Mar 11, 2019, 02:33 PM | Updated 02:33 PM IST


A snippet from the Surf-Excel advertisement (pic via Twitter)
A snippet from the Surf-Excel advertisement (pic via Twitter)

In a recent advertisement, Surf Excel shows a young Hindu girl in white T-shirt protecting a Muslim boy from Holi colours as he has to go to mosque for namaz. The advertisement is being criticised widely on social media, with #BoycottSurfExcel trending.

Twitterati accused the ad of promoting ‘Love Jihad’. Surf Excel was accused of being insensitive to the history of Hindu persecution in the subcontinent and promoting an ideological agenda in the garb of a ‘feel-good’ 1-minute clip. People also criticised Surf Excel for exploiting the notion of ‘innocence of children’ for virtue-signalling.

This is not the first time that Hindustan Unilever (HUL) has faced flak for showing an advertisements deemed Hinduphobic. Previously, in its Kumbh Mela advertisement, the company showed a Hindu man abandoning his old father in the Mela crowd to get rid of him, but he soon realises his mistake and comes back.

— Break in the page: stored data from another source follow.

{"formula": "(100)-oriented GdAu2Si2 surface", "sg": "I4/mmm", "case": "6.3 Å thick film", "xc": "r²SCAN", "surface energy [J/m²]": 1.2}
First-principles data

crystal & space group & case & method & remark & result \\
\hline
Cd4Zn2Al & I4/mmm & - & MACE-MPA-0 (machine-learned potential) & doubtful: it relaxed to a cell whose proportions differ from the given one's by over 8% & lowest zone-center optical phonon frequency (negative if imaginary) -41.63 cm⁻¹ \\
Cu3Y2LaO6 & C2/m & - & PBEsol+U & - & calculated band gap 2.91 eV \\
GaIn3S4Te2 & P1 & - & DFT-r2SCAN & - & heat of formation -0.63 eV atom⁻¹ \\
Hf3Se4Te2 & C2/m & -3% biaxial strain in the (100) plane & rVV10 & - & average volume per atom 27.3 Å^3/atom \\
Sr2BiF2 & I4/mmm & - & DFT-HSE06 & without LO-TO splitting & highest phonon wavenumber at q = 0 (without LO–TO splitting) 298 cm⁻¹ \\
Fe5NiGa2 & I4/mmm & - & PET-OMat-S (machine-learned potential) & - & Debye temperature ΘD from the average sound velocity 389.5 K \\
GaCr3 & Fm-3m & - & DFT-r2SCAN & - & DOS within ~0.2 eV of EF 0.197 states/eV per atom; ⟨vF⟩ 2.932 10⁵ m/s; degree of spin polarisation around EF -67.63 %; max. atomic spin moment ms 2.869 Bohr magnetons \\
Zr6PtPd & Pm-3 & - & r2SCAN+SOC & - & DOS within ~0.2 eV of EF 1.095 states/eV per atom \\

First-principles data

| formula | symmetry | case | functional | near-Fermi-level density of states (DOS, window half-width ≈ 0.4 eV) [states/eV per atom] |
|---|---|---|---|---|
| Ti6Pt7Al16 | Fm-3m | Ag substituting for Pt (site 1 of 2), 1 in 7 | SCAN | 0.318 |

Simulation summary

We ran rev-vdW-DF2 on MoReS₄ [P-6m2] and found that its magnetization M is 0.05 μ_B/atom. When Co₄Al₃Ge [Pmmm] (-3% [001] uniaxial strain, lateral dimensions fixed) is calculated with PBEsol, the magnetization M is 0.15 μ_B/atom. We ran MS-PBEl on MgVSe2 [C2/m] and found that its magnetization M is 0.00 μ_B/atom. We ran LDA on CoPtBr₆ [C2/m] (AFM, alternating (010) planes) and found that its magnetization M is 0.00 μ_B/atom. When Mn₂PbAl [P4/mmm] is calculated with HSE03 (remark: doubtful: the cells may differ in a second way, such as a distortion that only some of them made, so their differences needn't come from the stated change), the magnetization M is 1.94 μ_B/atom. In experiments on unstrained CoPt (P4/mmm), the net moment is 1.2 μB/atom. We ran HSE06 on fct CoPt (+1% [001] uniaxial strain, lateral dimensions fixed) and found that its magnetization M is 1.26 μ_B/atom. When BiIn₂FeO₆ [R3] is calculated with PBEsol+SOC (remark: not the ground state), the magnetization M is 0.50 μ_B/atom. We ran PBEsol on UPd2Al3 [P6/mmm] (remark: not the ground state) and found that its magnetization M is 0.36 μ_B/atom. When TiAu₅As [P4/mmm] is calculated with vdW-DF-C09, the magnetization M is 0.06 μ_B/atom. When Pt₄Mn₃Fe [I4/mmm] is calculated with r2SCAN (remark: not the ground state), the magnetization M is 2.16 μ_B/atom. We ran HSE06 on TiHf₂VO₈ [C222] (lattice fixed to that of TiHf₂NbO₈) and found that its magnetization M is 0.08 μ_B/atom. We ran MS-B86bl on β-cobalt tetraborate (AFM, alternating (001) planes) and found that its magnetization M is 0.00 μ_B/atom.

Calculated properties

PBE gives the F_O defect in HfO2 in P42/nmc (doped with 6.25% fluorine and biaxially strained by -3% in the (001) plane) (remark: doubtful: the moment doesn't fit the electron count, so bands are partly filled on this k-mesh) a computed maximum bandgap in the neighbourhood of the Fermi energy of 4.455 eV and a computed ε(lowest unoccupied) − ε(highest occupied) of 0.000 eV. As measured, undoped HfO2 (amorphous) has a band gap of 5.7 eV (electron energy loss spectroscopy).

MACE-MPA-0 (machine-learned potential) gives the NbP (110) surface in I41md (film 3.5 angstroms in thickness) a surface formation energy of 1.80 J/m^2.

PBE predicts that the V_Zn^× defect in ordered Mg0.75Zn0.25O in Cmmm (32-atom simulation cell) has a computed maximum bandgap in the neighbourhood of the Fermi energy of 3.768 eV and a computed ε(lowest unoccupied) − ε(highest occupied) of 0.000 eV.

PBEsol predicts that the V_N^× defect (next to 3 Ti and 3 Zr) in HfZrTiN3 in P3m1 (pure-element reservoirs, 24-atom supercell) has a formation energy of 3.24 eV.

r2SCAN gives the W2MoSi6 (100) surface in C2/m (film 11.7 angstroms in thickness) a mean nearest-neighbour (NN) spacing of 2.543 Å, a slab thickness between the outermost nuclei of 10.21 Å and a minimum interatomic distance of 2.496 Å.

PBEsol predicts that a neutral Te vacancy (next to 4 Mg) in Mg2ZnSTe2 in P3m1 (24-atom cell, from the pure elements) (remark: doubtful: it includes the strain energy of another functional's geometry) has a formation energy of 3.08 eV.

PBEsol predicts that K2HgO2 in I4/mmm has an a-axis lattice constant of 3.892 Å, a unit-cell edge length c of 13.95 Å, a D_calc of 4.886 g/cm^3, a mean nearest-neighbour (NN) spacing of 2.239 Å and an average bond length from K to its 5 closest atoms of 2.749 Å. Experimentally, K2HgO2 (I4/mmm) has a = 3.928, c = 13.88 Å (diffraction).

PBEsol predicts that the (11-20) surface of IrAl3 in R-3m (5.8 Å film) has an E_vac − EF of 4.43 eV.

r2SCAN+rVV10 run on ScAs (100) [Fm-3m]/TiAlN2 (001) [P4/mmm] [rock salt (100)] junction finished: work per unit area to separate the interface into two free surfaces = 1.37 J m-2, shortest interatomic distance across the interface = 2.49 Å, junction contact potential = 2.68 eV
r2SCAN+rVV10 run on I4/mmm Pt2Si(101) on P-62m Yb3Si5(10-10) finished: work per unit area to separate the interface into two free surfaces = 2.77 J m-2, shortest interatomic distance across the interface = 2.32 Å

We ran HISS on a (101̄0)-oriented film of Ca₂Cu₃ (about 11 Å thick, with lithium in place of the outermost calcium) (remark: doubtful) and found that its density of states within about 0.2 eV of the Fermi level is 0.511 states/eV per atom.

| compound | space group | theory | result |
|---|---|---|---|
| MoPt4 | I4/mmm | PET-MAD-S 1.6 (machine-learned potential) | shear modulus (Hill average) 84.92 GPa; Young's modulus (Hill average) 226.6 GPa; elastic constant C11 390.4 GPa; elastic constant C12 119.7 GPa; elastic constant C13 167.7 GPa; elastic constant C33 363.3 GPa |
| tetragonal SrPbTe2 | P4/mmm | PET-OMAD-S (machine-learned potential) | shear modulus (Hill average) 19.58 GPa; Young's modulus (Hill average) 50.06 GPa; elastic constant C11 63.80 GPa; elastic constant C12 40.20 GPa; elastic constant C13 8.60 GPa; elastic constant C33 96.87 GPa |
| orthorhombic V2CrSi6 | C222 | PET-OMat-S (machine-learned potential) | shear modulus (Hill average) 136.3 GPa; Young's modulus (Hill average) 327.2 GPa; Poisson's ratio (Hill average) 0.200; longitudinal speed of sound in a polycrystal 8.735 km/s; transverse speed of sound in a polycrystal 5.348 km/s; elastic Debye temperature 757.8 K |
| hexagonal RuCo7 | P-6m2 | SevenNet-l3i5 (machine-learned potential) | shear modulus (Hill average) 83.64 GPa; Young's modulus (Hill average) 217.3 GPa; elastic constant C11 279.0 GPa; elastic constant C12 138.4 GPa; elastic constant C13 104.7 GPa; elastic constant C33 372.5 GPa |
| monoclinic Ni5AgCu4Al2 | Cm | MACE-MPA-0 (machine-learned potential) | shear modulus (Hill average) 59.19 GPa; Young's modulus (Hill average) 157.0 GPa; Poisson's ratio (Hill average) 0.327; longitudinal speed of sound in a polycrystal 5.334 km/s; transverse speed of sound in a polycrystal 2.707 km/s; elastic Debye temperature 392.9 K |
| CdGePAs | Pc | PET-OMAD-S (machine-learned potential) | shear modulus (Hill average) 30.08 GPa; Young's modulus (Hill average) 78.23 GPa; highest zone-centre vibration of the computed cell 360.1 cm⁻¹; energy relative to the Cc order 2.244 meV/atom; Poisson's ratio (Hill average) 0.300; longitudinal speed of sound in a polycrystal 4.528 km/s |
| tetragonal Rb2CdPbTe4 | I-42m | BEEF-vdW | shear modulus (Hill average) 7.35 GPa; Young's modulus (Hill average) 18.85 GPa; elastic constant C11 24.84 GPa; elastic constant C12 9.17 GPa; elastic constant C13 6.53 GPa; elastic constant C33 36.27 GPa |
| hexagonal ScNi3B2 | P6/mmm | PET-OMat-S (machine-learned potential) | shear modulus (Hill average) 108.5 GPa; Young's modulus (Hill average) 276.7 GPa; elastic constant C11 335.4 GPa; elastic constant C12 121.1 GPa; elastic constant C13 147.5 GPa; elastic constant C33 342.5 GPa |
Computed values

r²SCAN+rVV10 run on cubic Mg2GeO4 (Fd-3m), Ag substitutional on Mg, 1 in every 16 substituted finished: substitutional energy = 7.21 eV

Calculated properties

| Crystal | Space group | Functional | Volume [Å³ per atom] | measured |
|---|---|---|---|---|
| Gd3Y13O24 | P1 | DFT (r2SCAN) | 15.1 | - |
| Al6Au4Sm | I4/mmm | DFT (r2SCAN) | 18.9 | - |
| YCuS2 | I-42d | DFT (r2SCAN) | 23.1 | YCuS2 (Pnma): volume 21.06 Å³/atom (diffraction) |
| HfIn5Pt3 | P3m1 | DFT (r2SCAN) | 21.8 | - |
| As3GaNi3 | Pm | r2SCAN+rVV10 | 15.2 | - |
| GaN4Ti3 | R3m | DFT (r2SCAN) | 10.0 | - |
| Ge2O7W | P-1 | r2SCAN+rVV10 | 11.1 | - |
| PrZn3WN5 | P63mc | DFT (r2SCAN) | 15.2 | - |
According to HSE06 hybrid DFT, a neutral O-site vacancy (V$_{O}$) in Mn$_{7}$YO$_{12}$ [Im$\bar{3}$, cubic] (40 atoms per supercell) (remark: not the ground state; doubtful: the result may owe much to the strain of another method's geometry) has a total magnetization of the cell of 56.74 μB.
At the HSE12 level, the (100) Ruddlesden-Popper SnBa$_{2}$O$_{4}$ surface [I4/mmm, tetragonal] (6.2 Å slab) shows a CBM depth below vacuum of 1.50 eV.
## Sb₃Ga₃Se₆TeS₂, 2D form
CHGNet 0.3.0 (machine-learned potential) results
remark: doubtful: the cell and its end members may not have kept one structure
alloy formation energy referenced to the corresponding SbGaSe₂Te and SbGaSe₂S sheets: -1.493 meV/atom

First-principles data

At the r2SCAN meta-GGA level, Hf2PtSi4Ta (space group #25) shows a density of states N(E) averaged over approximately E_F ± 0.2 eV of 0.512 states/eV per atom.

According to DFT (PBEsol), α-PtTi (+4.5% uniaxial strain along [010]) has a density of states N(E) averaged over approximately E_F ± 0.2 eV of 1.219 states/eV per atom, a mean Fermi speed of 2.700 10⁵ m/s, a strain energy E_s of 26.85 meV atom⁻¹ and a σ_uniaxial (tensile > 0) of 11.20 GPa.

At the HSE06 hybrid DFT level, La2Ni4Al3Si (space group P-4m2) shows a density of states N(E) averaged over approximately E_F ± 0.2 eV of 0.550 states/eV per atom.

According to HSE06 hybrid DFT, Cd3PbS3Se (space group #123) has a density of states N(E) averaged over approximately E_F ± 0.2 eV of 0.080 states/eV per atom.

Calculated properties

DD-RSH-CAM run on AGS (AgGaS₂) [Pna2₁], cobalt-on-gallium substitution finished: (0/1-) charge transition level above the VBM = 0.24 eV, (0/1-) charge transition level below the CBM = 2.71 eV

With DFT-HSE06, we obtain for thallium lead iodide [Cmcm, no. 63] a calculated band gap of 2.76 eV. Measurements on TlPbI3 (Cmcm) find a band gap of 2.3 eV (indirect).

With DFT-HSE06, we obtain for CsAlSe2 [C2/c, no. 15] a calculated band gap of 3.89 eV.

With r2SCAN+rVV10, we obtain for PbBi2OS3 [P4/nmm, no. 129] a calculated band gap of 0.30 eV.

Calculations on OsTe2 [Pnnm] with DFT-HSE06 yield a calculated band gap of 1.12 eV.

Calculations on tungsten ditelluride [P-6m2, no. 187] with optB86b-vdW yield a calculated band gap of 0.97 eV. Experiment gives WTe2 (1T', 6-layer polytype) a band gap of 0.06 eV (quantum spin Hall monolayer on bilayer graphene/6H-SiC, ARPES).

With DFT-r2SCAN, we obtain for HoScB4 [Immm, no. 71] (remark: 4f levels left out) a calculated band gap of 0.00 eV.

With DFT-HSE06, we obtain for BaAu2GeSe4 [P-42_1c, no. 114] a calculated band gap of 2.13 eV.

Calculations on LiTcAs [P4/nmm, no. 129] with DFT-r2SCAN yield a calculated band gap of 0.00 eV.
Simulation summary

Fe3CoPtNi (P4mm, no. 99); SevenNet-l3i5 (machine-learned potential); V/N: 11.9 A^3/atom
Ca2PI (R-3m, no. 166), +2.4% strain applied along the [11-20] axis; HSE06@PBE; theoretical band gap: 2.59 eV
As2Se3, sheet; PBE0@PBE; electron affinity: 4.07 eV
GaAs; LAK; Poisson's ratio (Voigt–Reuss–Hill average): 0.215; empirically estimated Vickers hardness: 7.128 GPa; polycrystalline longitudinal sound velocity: 5.085 km/s; polycrystalline transverse sound velocity: 3.063 km/s; θD^el: 350.2 K [expt.: Poisson's ratio 0.29 (sphalerite), Knoop hardness 7.35 GPa (Knoop microindentation), longitudinal speed of sound 5.2 km/s (cubic), transverse speed of sound 3.35 km/s (single crystal, 300 K, piezoelectrically active shear mode), Debye temperature 345 K (zincblende, 0 K, from elastic constants)]
BiAsPI (P3m1, no. 156), under 1 GPa pressure; PBE+D3; V/N: 26.9 A^3/atom
Sc2BiAlO6 (P-6m2, no. 187); HSE06; theoretical direct band gap: 3.216 eV
Be2Zn2S3Se (P3m1); LDA (remark: doubtful: it includes the strain energy of another functional's geometry); formation energy from the elements: -0.93 eV/atom
Sc2Mn2N3Cl3 (P-6m2, no. 187); SevenNet-l3i5 (machine-learned potential); V/N: 15.8 A^3/atom
CdCl2-type NiCl2, ε_biax = -2% in the (0001) plane; vdW-DF-C09; V/N: 18.3 A^3/atom [expt.: unstrained NiCl2 (R-3m): volume 20.31 Å³/atom (diffraction)]
TiSiO4 (Cmmm); PBE; theoretical band gap: 1.15 eV
K2SnO2 (Immm, no. 71); MACE-MPA-0 (machine-learned potential); lowest optical phonon frequency at Γ (imaginary shown as negative): -209.7 1/cm
Cu2TiSnO6 (R3); mBJ; net magnetic moment μ: 0.20 μB per atom
NiRh2 (Immm, no. 71); PBEsol; V/N: 12.6 A^3/atom
Cd4Hg2STe5 (P3m1, no. 156); PBE (remark: doubtful); second-order elastic constant C44: 11.28 GPa; Poisson's ratio (Voigt–Reuss–Hill average): 0.358; polycrystalline longitudinal sound velocity: 2.906 km/s; polycrystalline transverse sound velocity: 1.367 km/s; θD^el: 140.4 K
pyrochlore La2Ti2O7 (Fd-3m, no. 227), +1.5% strain applied along the [110] axis; r2SCAN; V/N: 13.0 A^3/atom [expt.: unstrained La2Ti2O7 (P21): volume 12.65 Å³/atom (diffraction)]
LuS (F-43m, no. 216); PBE; formation energy from the elements: -1.49 eV/atom [expt.: LuS (Fm-3m): formation enthalpy -416.6 kJ/mol (powder, 298 K, Knudsen effusion mass spectrometry with Gibbs-Duhem integration)]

{"compound": "ScGaO3", "space_group": "C2/c", "method": "LDA", "remark": "doubtful: it includes the strain energy of another functional's geometry", "formation energy [eV/atom]": -2.82}
{"compound": "MgCdMn2O4", "space_group": "No. 6", "method": "PBEsol", "formation energy [eV/atom]": -1.54}
{"compound": "PbWSe4", "space_group": "No. 10", "method": "r2SCAN+rVV10", "remark": "doubtful: it includes the strain energy of another functional's geometry", "formation energy [eV/atom]": -0.29}
{"compound": "LaCo2GeSi", "space_group": "No. 107", "method": "MACE-MPA-0 (machine-learned potential)", "formation energy [eV/atom]": -0.67}
{"compound": "Hf3Zr2CN4", "space_group": "R3m", "method": "PBE", "formation energy [eV/atom]": -1.62}
{"compound": "HfTeF2", "space_group": "No. 123", "method": "PBEsol", "formation energy [eV/atom]": -2.47}
{"compound": "RhCo", "space_group": "No. 164", "method": "PW91", "remark": "doubtful: it includes the strain energy of another functional's geometry", "formation energy [eV/atom]": 0.05}
{"compound": "Gd2RhGa8", "space_group": "No. 123", "method": "PBE+U", "formation energy [eV/atom]": -0.54}
{"compound": "WO3", "space_group": "No. 221", "method": "PBE", "formation energy [eV/atom]": -2.11, "lab value": "formation enthalpy = -2.18 eV/atom (ReO3 type)"}
{"compound": "ScGaN2", "space_group": "No. 123", "method": "PET-OMAD-S (machine-learned potential)", "formation energy [eV/atom]": -1.05}
{"compound": "Hf2SnO6", "space_group": "P-3m1", "method": "PBE", "remark": "doubtful: it includes the strain energy of another functional's geometry", "formation energy [eV/atom]": -2.68}
{"compound": "SnGeSi10", "space_group": "Cm", "method": "PBEsol", "formation energy [eV/atom]": 0.06}
{"compound": "InAl2BSb4", "space_group": "P3m1", "method": "PET-MAD-S 1.6 (machine-learned potential)", "formation energy [eV/atom]": 0.07}
{"compound": "AgCuGa2Se4", "space_group": "No. 82", "method": "PBE+D3(BJ)", "remark": "doubtful: it includes the strain energy of another functional's geometry", "formation energy [eV/atom]": -0.40}
{"compound": "WSSe", "system": "freestanding sheet", "method": "r2SCAN", "remark": "doubtful: it includes the strain energy of another functional's geometry", "formation energy [eV/atom]": -0.73}
{"compound": "GeSi3", "space_group": "Fmm2", "method": "PBE", "formation energy [eV/atom]": 0.11}
{"compound": "Ga3N2P", "space_group": "No. 44", "method": "PET-OMat-S (machine-learned potential)", "formation energy [eV/atom]": -0.33}
{"compound": "CuF", "space_group": "F-43m", "method": "LAK", "remark": "doubtful: it includes the strain energy of another functional's geometry", "formation energy [eV/atom]": -1.23}
{"compound": "YMn4Cu3O12", "space_group": "Im-3", "method": "PBE+U", "formation energy [eV/atom]": -1.84}
{"compound": "NaSbOSe", "space_group": "R3m", "method": "WC", "formation energy [eV/atom]": -0.94}
{"compound": "RuCoNiAl6", "space_group": "No. 164", "system": "P-3m1 order with 0% unlike pairs", "method": "PET-OMat-S (machine-learned potential)", "formation energy [eV/atom]": -0.35}
{"compound": "Li2HgSiTe4", "space_group": "No. 121", "method": "PBE", "remark": "doubtful: it includes the strain energy of another functional's geometry", "formation energy [eV/atom]": -0.46}
{"compound": "YAuCu4", "space_group": "No. 216", "method": "SevenNet-l3i5 (machine-learned potential)", "formation energy [eV/atom]": -0.34}
{"compound": "In2Ga3P4As", "space_group": "Imm2", "method": "PBE", "formation energy [eV/atom]": -0.31}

compound	symmetry	system	method	remark	result
protolysis of C6H7O7⁻ in water (C6H7O7⁻ ⇌ C6H6O7²⁻ + H⁺)	-	ligand, in any protonation state: citrate	ωB97M-V/C-PCM//B3LYP-D4 with no outer waters and a literature proton hydration energy	the same calculation in ωB97M-V/SMD missed its lab check	−log₁₀ K_a (T = 25 °C) 4.0
Nb	Im-3m	free-standing 0.67 nm thick (111) film, 7 atomic layers, 300 K, current along [10-1]	PBEsol + non-self-consistent spin-orbit coupling on rescaled r2SCAN geometries	not checked against measurements; functionals differ widely on its moments	ballistic conductance per width G/W at -0.2 eV relative to the Fermi level 7.18 G₀/nm; ballistic conductance per width G/W at -0.1 eV relative to the Fermi level 5.53 G₀/nm; ballistic conductance per width G/W at +0.1 eV relative to the Fermi level 6.21 G₀/nm; ballistic conductance per width G/W at +0.2 eV relative to the Fermi level 6.34 G₀/nm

Computed values

Te3Se5 in Pm-3m | DFT (LDA) (remark: doubtful: it includes the strain energy of another functional's geometry) | enthalpy of mixing ΔH_mix with respect to pure Pm-3m tellurium and Pm-3m selenium: 2.169 meV per atom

{"formula": "PdAgZnIn", "sg": "F-43m, No. 216", "xc": "HSE06", "calculated band gap [eV]": 0.00}
{"formula": "CdCu2SnTe3Se", "sg": "Cm, No. 8", "xc": "r2SCAN", "avg. NN distance at the Cd site (4 neighbors) [angstrom]": 2.796}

First-principles data

According to r2SCAN, MoAl2 (P2/m, no. 10) has a Mo-site bond length averaged over the 12 nearest neighbours of 2.784 Å.
At the PBEsol level, Mg2Zn2S3Se (Cmm2, no. 35) shows a formation energy of -1.05 eV atom⁻¹.
At the r²SCAN+D3(BJ)-ATM level, Sr2SiO4 (Fddd) shows a computed band gap of 4.69 eV.
According to MACE-MPA-0 (machine-learned potential), Ag2TeI4 (I4/m, no. 87) (biaxially strained by -1.6% in the (100) plane) has a frequency of the lowest Γ-point optical mode (negative values denote imaginary frequencies) of 32.90 cm-1.
At the PBEsol level, Si4GeSn3 (Cm) (-3% uniaxial strain along [100], other dimensions held) shows a frequency of the lowest Γ-point optical mode (negative values denote imaginary frequencies) of 43.43 cm-1.
According to PBEsol, BaMgZrSe4 (P4/nbm, no. 125) ((001) plane strained biaxially by +2.4%, remaining dimensions unchanged) has a computed minimum direct band gap of 2.411 eV.
According to vdW-DF3-opt1, Li2In (Cmcm) has an atomic volume of 18.0 Å3/atom.
At the r2SCAN level, SrPb3S4 (Pm-3m, no. 221) shows an atomic volume of 26.9 Å3/atom.
According to PBEsol, MgAgZn (I4mm, no. 107) (remark: without LO-TO splitting) has a maximum zone-center phonon frequency (no LO-TO splitting) of 254 cm-1.
At the PBEsol level, La3AgAl3Ge2 (P-62m, no. 189) shows a ρ(300 K) of 116.1 μΩ-cm.
According to PBE0, alpha-GeTe (R3m) (at 2 GPa) has a computed band gap of 1.24 eV. As measured, GeTe (R3m) at ambient pressure has an optical gap of 0.8 eV (crystalline, approximate absorption edge, probably Burstein-shifted above the true gap).
At the r2SCAN level, Lu4PdPt3P4 (Fmm2) shows a formation energy of -1.39 eV atom⁻¹.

1. C15 Laves phase BaPd2: PBE (remark: without LO-TO splitting) highest optical phonon frequency at Γ 175 1/cm
2. tetragonal WO3 (P4/ncc), at 8 GPa: vdW-DF-C09 (remark: without LO-TO splitting) highest optical phonon frequency at Γ 1089 1/cm
3. L12 NbRu3: MACE-MPA-0 (machine-learned potential) (remark: without LO-TO splitting) highest optical phonon frequency at Γ 158 1/cm
4. Pb2TiSnO6 (P4mm): MACE-MPA-0 (machine-learned potential) (remark: without LO-TO splitting) highest optical phonon frequency at Γ 740 1/cm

Many users put the advertisement on the same lines as a large-body of Indo-Islamic text corpus that includes Persian, Urdu poems on the mystery of love, exclusively between a Muslim boy and Hindu girl.

Scholars point out that these poems had an obvious proselytising goal, glorifying the Muslim boy’s struggle against the Hindu relatives of the girl, who represented narrow-mindedness and social restrictions to be destroyed by the heroic Muslim boy, while the Hindu girl symbolised the weak yet desirable creature to be saved. In many such poems, the culmination was subject’s conversion to Islam, transforming their previous deviant behaviour as infidel to a manifestation of “true love”.

Such works of art, the scholars argue, represented the a victory of Islam over the Hinduism. Many agreed that while works of art can be enjoyed equally by anyone irrespective of religion, their themes are often grounded in serious historical realities that cannot be ignored.

While some Twitter users chose to bring out the perspective on historical injustices, others chose to respond in a different way. Many shared a picture on the same theme as the advertisement, of Hindu boy applying Holi colour on Muslim woman, saying “because religion has no colour”. Others replaced Holi with Ramazan, showing a Muslim woman protecting a Hindu boy from the loud noise of mosque-speaker as he goes for meditation.

Many users also pointed out the advertisement continues the tradition of non-Indic cultures deriding Hindu festivals as inferior and uncivilised, albeit subtly. The issue also generated a widespread debate on stereotypes of Hindus, Muslims and Christians as shown in popular media.

Twitterati also expressed disappointment that all the mainstream news channels unfairly labelled their protests as those against ‘Hindu-Muslim harmony’ without giving space to their arguments, completely missing out on the nuances of the subject.